Prompt 1: In the interview with Meredith Sage Kendall, where was the author sitting when an argument across a canal set off the idea for the book?
Prompt 2:
Do these statements agree with the interview with Meredith Sage Kendall? Answer yes or no for each, and quote the words of the text that decide it.
(a) My GiGi's House: Finding Hope was the author's first fiction book.
(b) When the book came out, the author's contacts for promoting it were close by in the new town.
(c) The girl in the story starts on a new path after a chance encounter at a coffee shop.

### Exercise passage ###

Meredith Sage Kendall

Meredith Sage Kendall has used hybrid publishing along with an intensive self-marketing program. Learn how to best use beta reader feedback to improve your writing.

1. Tell me briefly about your latest book – what is it about and what motivated you to write it?

My latest book is called My GiGi’s House: Finding Hope and it was my very first fiction book. I had already written a series of life recovery studies called The 180 Program, but I had been told for years that I needed to write a book about my adventures in ministry. I shelved that idea for a very long time and kept teaching and training. When I felt it was time to write it, I didn’t know exactly how it would start. But as I was sitting on a dock in southwest Florida, basking in the sun, I heard a couple across the canal arguing and that triggered something. The book literally downloaded itself.

My GiGi’s House: Finding Hope is the story of a young girl who has finally had enough of the beatings, especially now that she was pregnant and he (her latest boyfriend) had in passing threatened to kill her if she had ever become pregnant. Slipping out the next morning, she was making good on her promise to God. “If you allow me to live through tonight, I will search out help.” She knew that living in the Bible belt, and it being Sunday morning, the church would be a great place to find help. But shame and guilt, along with a little commotion she created, found her running away from the church. A chance encounter with a young lady at a coffee shop started her on a new path. But there was still the hurdle she needed to overcome: the appointment for the abortion was coming very soon.

My motivation for finally writing this was the fact that many may not ever sit through my 8-week life recovery study, but are more likely to pick up a book and read it.

2. How have your sales been?

I wish I could say sales were awesome, but I had just moved to a new town and knew no one. All my contacts for promoting, being invited to speak, having a huge launch party, and so forth were over 800 miles away. And my position at the time didn’t allow for travel. But now that I have moved back I am hoping to do something like a second relaunch.

### Data for analysis ###

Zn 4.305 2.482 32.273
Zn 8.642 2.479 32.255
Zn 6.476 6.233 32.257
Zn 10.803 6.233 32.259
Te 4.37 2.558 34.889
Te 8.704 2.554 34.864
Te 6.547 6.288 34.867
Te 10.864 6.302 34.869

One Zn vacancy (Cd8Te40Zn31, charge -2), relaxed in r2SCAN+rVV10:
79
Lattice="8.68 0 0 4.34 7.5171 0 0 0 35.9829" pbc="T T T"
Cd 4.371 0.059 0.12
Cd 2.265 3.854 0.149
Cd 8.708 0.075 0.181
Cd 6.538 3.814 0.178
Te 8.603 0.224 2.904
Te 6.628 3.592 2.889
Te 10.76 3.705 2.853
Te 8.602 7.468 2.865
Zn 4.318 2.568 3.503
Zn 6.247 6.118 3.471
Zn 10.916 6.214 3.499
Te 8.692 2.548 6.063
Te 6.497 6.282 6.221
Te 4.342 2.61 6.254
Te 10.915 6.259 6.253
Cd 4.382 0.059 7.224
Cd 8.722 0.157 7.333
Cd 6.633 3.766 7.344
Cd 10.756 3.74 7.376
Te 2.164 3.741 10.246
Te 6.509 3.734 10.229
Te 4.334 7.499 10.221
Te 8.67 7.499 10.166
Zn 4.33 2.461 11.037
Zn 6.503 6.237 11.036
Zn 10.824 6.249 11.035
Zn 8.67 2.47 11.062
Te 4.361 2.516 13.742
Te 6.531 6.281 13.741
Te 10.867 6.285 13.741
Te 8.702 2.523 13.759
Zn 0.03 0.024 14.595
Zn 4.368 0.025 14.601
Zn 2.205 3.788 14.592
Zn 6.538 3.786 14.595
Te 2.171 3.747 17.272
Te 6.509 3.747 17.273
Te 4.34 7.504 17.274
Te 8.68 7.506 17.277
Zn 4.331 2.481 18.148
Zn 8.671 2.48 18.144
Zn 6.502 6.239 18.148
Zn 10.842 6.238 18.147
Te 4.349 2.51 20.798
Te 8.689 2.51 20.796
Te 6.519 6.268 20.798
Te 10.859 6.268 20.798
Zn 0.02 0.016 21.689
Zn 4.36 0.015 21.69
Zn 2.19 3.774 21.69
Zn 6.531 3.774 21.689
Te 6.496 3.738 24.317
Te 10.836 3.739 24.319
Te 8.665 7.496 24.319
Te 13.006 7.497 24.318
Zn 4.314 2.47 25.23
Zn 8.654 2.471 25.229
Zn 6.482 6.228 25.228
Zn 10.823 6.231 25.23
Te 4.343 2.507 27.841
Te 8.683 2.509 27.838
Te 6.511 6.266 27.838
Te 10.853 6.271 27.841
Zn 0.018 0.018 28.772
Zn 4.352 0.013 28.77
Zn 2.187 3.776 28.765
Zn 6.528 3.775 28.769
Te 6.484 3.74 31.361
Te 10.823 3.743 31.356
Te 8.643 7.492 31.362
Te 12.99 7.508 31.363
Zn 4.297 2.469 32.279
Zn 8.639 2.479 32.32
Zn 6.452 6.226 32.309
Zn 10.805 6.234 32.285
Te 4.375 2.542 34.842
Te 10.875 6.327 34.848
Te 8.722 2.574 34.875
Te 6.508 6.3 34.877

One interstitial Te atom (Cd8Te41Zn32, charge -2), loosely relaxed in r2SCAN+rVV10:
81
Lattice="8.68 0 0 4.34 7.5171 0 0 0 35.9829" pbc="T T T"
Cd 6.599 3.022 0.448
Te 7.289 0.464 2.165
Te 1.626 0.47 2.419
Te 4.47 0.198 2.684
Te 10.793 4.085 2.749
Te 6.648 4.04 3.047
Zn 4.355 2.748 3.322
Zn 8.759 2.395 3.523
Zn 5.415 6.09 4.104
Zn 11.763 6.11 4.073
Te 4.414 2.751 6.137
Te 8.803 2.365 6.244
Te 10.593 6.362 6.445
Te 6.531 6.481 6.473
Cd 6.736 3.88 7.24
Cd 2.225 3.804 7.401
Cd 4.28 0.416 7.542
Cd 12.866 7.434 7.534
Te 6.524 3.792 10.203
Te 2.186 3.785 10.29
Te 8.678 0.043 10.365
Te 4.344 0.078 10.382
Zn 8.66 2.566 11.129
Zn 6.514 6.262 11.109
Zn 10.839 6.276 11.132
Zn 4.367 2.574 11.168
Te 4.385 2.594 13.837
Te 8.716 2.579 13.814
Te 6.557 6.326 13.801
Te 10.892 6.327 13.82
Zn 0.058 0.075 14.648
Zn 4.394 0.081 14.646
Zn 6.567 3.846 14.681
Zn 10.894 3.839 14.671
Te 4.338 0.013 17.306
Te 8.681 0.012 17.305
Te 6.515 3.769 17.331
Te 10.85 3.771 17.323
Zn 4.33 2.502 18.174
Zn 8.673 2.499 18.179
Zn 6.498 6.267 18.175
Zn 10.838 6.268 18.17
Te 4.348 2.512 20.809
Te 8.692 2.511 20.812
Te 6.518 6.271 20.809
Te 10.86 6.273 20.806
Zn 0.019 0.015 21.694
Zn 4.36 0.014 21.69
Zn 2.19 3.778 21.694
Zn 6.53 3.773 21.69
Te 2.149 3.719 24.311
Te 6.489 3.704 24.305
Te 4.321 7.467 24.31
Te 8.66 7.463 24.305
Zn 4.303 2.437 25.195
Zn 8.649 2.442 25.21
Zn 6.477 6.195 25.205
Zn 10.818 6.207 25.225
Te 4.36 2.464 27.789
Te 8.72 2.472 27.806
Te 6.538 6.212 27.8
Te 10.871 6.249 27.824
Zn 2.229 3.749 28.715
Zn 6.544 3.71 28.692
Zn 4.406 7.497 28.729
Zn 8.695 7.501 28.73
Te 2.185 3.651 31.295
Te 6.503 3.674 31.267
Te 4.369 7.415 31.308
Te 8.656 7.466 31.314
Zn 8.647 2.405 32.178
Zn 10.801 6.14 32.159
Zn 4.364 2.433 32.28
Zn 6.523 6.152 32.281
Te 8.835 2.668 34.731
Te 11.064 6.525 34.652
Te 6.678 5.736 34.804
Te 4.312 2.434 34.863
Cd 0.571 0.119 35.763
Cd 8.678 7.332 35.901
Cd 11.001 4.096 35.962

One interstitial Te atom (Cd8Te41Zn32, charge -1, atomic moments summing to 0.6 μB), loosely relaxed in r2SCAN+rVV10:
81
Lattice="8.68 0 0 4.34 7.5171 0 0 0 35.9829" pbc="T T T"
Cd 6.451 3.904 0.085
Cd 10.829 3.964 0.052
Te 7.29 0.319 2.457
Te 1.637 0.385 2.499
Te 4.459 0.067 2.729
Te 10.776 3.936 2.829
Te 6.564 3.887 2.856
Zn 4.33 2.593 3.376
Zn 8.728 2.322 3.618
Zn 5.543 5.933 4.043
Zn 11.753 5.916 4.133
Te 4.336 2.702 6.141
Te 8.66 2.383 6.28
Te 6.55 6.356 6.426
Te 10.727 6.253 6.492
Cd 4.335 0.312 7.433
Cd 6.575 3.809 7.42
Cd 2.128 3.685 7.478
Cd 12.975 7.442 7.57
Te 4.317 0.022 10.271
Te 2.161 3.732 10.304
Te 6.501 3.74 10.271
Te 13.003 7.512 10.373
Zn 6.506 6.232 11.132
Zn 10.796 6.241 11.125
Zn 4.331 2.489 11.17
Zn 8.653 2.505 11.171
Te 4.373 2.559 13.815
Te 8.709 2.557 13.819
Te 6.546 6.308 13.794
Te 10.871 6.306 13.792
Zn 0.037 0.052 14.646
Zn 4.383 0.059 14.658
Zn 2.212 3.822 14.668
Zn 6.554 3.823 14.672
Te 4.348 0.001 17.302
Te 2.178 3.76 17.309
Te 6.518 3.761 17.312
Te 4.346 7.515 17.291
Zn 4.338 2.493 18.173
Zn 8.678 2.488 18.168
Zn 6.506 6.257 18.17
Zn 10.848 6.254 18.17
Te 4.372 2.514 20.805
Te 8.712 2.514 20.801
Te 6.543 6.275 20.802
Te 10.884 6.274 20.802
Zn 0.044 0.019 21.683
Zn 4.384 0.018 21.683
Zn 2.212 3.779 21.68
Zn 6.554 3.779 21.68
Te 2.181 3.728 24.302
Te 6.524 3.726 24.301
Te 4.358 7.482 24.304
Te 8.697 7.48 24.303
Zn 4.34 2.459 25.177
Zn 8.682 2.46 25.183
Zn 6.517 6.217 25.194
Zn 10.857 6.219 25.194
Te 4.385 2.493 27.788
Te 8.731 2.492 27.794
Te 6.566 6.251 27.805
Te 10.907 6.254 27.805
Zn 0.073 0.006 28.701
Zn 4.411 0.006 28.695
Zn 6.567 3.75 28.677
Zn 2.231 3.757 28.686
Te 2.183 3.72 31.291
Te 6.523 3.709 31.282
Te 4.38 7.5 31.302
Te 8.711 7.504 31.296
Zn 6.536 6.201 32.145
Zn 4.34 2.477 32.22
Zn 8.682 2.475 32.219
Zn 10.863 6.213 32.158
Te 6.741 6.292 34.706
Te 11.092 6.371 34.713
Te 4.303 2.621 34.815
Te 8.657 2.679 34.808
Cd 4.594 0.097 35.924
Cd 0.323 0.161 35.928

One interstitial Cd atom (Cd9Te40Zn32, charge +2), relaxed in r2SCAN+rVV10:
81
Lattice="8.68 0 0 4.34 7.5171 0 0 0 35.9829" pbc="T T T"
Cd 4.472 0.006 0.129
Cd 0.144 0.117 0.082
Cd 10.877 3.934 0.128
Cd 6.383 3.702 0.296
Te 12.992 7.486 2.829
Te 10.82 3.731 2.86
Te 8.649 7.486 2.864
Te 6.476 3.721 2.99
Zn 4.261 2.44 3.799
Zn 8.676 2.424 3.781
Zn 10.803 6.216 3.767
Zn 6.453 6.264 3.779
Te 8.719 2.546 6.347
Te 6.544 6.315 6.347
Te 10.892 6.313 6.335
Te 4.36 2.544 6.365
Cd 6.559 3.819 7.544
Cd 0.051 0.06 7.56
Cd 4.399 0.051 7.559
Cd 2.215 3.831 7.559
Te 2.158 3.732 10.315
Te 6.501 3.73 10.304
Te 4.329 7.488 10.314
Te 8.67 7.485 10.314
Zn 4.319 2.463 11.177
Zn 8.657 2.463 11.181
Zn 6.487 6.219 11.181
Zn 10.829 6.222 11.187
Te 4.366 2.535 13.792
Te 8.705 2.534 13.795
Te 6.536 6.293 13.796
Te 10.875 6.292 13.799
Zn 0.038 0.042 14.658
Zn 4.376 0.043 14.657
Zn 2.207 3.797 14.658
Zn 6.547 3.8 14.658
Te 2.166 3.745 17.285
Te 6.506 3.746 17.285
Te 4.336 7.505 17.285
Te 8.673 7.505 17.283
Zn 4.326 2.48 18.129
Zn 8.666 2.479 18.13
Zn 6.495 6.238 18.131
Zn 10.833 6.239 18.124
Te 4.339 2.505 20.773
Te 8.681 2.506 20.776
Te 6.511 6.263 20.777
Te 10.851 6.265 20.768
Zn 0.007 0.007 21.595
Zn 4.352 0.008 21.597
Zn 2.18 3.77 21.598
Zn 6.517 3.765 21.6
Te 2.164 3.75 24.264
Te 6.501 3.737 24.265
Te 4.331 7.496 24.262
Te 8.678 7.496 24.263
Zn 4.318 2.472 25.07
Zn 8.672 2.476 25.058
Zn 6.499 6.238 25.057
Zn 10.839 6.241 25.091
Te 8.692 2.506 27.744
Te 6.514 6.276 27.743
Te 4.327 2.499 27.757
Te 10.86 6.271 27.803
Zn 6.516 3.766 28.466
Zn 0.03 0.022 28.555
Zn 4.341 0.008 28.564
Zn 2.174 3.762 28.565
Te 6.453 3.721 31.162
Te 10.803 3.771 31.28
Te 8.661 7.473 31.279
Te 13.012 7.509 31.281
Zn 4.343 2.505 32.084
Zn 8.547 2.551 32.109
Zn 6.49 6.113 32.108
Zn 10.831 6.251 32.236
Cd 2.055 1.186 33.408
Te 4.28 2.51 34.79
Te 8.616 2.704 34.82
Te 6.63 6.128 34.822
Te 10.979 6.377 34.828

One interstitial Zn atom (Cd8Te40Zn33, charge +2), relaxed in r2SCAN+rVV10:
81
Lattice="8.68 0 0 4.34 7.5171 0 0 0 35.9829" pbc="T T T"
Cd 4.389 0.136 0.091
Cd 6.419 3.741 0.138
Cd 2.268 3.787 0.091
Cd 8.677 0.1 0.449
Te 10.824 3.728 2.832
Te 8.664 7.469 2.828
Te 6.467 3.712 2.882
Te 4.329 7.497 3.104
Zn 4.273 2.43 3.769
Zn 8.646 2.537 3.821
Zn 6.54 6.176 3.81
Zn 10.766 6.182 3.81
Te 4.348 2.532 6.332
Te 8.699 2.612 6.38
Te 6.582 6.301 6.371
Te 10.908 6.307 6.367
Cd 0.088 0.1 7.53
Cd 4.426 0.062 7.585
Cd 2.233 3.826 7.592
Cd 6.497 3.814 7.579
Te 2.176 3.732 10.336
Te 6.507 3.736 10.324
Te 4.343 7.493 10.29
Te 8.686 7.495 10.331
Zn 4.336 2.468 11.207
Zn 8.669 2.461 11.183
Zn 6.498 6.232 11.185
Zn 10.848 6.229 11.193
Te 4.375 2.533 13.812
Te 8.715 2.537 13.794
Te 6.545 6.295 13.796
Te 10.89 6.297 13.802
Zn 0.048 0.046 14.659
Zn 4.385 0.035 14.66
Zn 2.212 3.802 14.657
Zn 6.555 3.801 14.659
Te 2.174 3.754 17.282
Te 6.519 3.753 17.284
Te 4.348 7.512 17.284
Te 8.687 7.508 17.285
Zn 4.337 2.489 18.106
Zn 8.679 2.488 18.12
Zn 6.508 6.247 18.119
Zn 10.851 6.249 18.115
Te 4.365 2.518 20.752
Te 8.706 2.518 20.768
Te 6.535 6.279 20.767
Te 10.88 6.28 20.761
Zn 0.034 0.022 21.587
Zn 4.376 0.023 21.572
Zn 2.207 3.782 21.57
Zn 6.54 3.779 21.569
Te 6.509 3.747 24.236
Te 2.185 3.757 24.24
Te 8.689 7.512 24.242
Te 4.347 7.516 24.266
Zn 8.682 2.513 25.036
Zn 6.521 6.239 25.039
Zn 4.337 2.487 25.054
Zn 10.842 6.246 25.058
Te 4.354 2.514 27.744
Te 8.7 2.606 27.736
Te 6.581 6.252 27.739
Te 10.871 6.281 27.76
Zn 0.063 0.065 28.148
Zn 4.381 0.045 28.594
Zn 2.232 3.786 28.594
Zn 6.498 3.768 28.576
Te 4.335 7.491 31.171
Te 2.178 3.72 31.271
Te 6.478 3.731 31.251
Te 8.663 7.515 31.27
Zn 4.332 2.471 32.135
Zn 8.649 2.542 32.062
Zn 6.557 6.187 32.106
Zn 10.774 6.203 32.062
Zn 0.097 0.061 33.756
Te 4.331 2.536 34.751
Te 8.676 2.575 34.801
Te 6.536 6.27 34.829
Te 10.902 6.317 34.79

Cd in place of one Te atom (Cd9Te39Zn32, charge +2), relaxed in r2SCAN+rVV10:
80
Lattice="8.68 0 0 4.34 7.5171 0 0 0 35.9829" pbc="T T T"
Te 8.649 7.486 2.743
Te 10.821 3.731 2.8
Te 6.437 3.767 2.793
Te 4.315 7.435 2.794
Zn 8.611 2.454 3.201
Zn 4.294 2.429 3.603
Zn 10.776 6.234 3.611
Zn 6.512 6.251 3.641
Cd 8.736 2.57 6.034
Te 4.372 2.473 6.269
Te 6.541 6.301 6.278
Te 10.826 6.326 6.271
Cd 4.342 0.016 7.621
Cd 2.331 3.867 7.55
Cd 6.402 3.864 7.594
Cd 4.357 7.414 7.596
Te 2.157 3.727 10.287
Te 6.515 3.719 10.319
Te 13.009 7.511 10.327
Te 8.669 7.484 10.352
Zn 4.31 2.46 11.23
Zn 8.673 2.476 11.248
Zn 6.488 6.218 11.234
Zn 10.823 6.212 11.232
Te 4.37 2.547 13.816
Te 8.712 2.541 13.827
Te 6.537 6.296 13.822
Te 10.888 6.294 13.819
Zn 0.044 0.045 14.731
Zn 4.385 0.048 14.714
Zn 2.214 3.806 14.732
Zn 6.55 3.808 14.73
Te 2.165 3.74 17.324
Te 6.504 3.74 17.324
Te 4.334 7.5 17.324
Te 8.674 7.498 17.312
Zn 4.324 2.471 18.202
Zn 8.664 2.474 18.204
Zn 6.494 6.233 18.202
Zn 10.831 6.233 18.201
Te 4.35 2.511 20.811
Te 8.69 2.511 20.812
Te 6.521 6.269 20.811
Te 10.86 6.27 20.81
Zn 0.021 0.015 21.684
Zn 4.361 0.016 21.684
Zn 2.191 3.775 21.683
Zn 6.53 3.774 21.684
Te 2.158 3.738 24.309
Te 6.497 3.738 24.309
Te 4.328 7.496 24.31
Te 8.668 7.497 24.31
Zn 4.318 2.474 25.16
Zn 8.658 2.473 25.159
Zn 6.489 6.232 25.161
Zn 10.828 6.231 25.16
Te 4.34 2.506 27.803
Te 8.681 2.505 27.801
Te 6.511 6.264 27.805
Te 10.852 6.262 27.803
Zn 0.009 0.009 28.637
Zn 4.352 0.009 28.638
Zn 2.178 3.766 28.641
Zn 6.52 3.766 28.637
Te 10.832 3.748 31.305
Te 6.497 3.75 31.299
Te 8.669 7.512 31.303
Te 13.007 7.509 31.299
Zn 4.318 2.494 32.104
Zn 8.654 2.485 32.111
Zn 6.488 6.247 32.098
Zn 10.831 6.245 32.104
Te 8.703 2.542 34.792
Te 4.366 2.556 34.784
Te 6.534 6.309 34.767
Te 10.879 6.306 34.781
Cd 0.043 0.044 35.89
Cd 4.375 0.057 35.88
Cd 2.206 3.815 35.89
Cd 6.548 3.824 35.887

###

Written reply 1: On a dock in southwest Florida.

Written reply 2:
(a) Yes: "it was my very first fiction book"
(b) No: "All my contacts for promoting, being invited to speak, having a huge launch party, and so forth were over 800 miles away."
(c) Yes: "A chance encounter with a young lady at a coffee shop started her on a new path."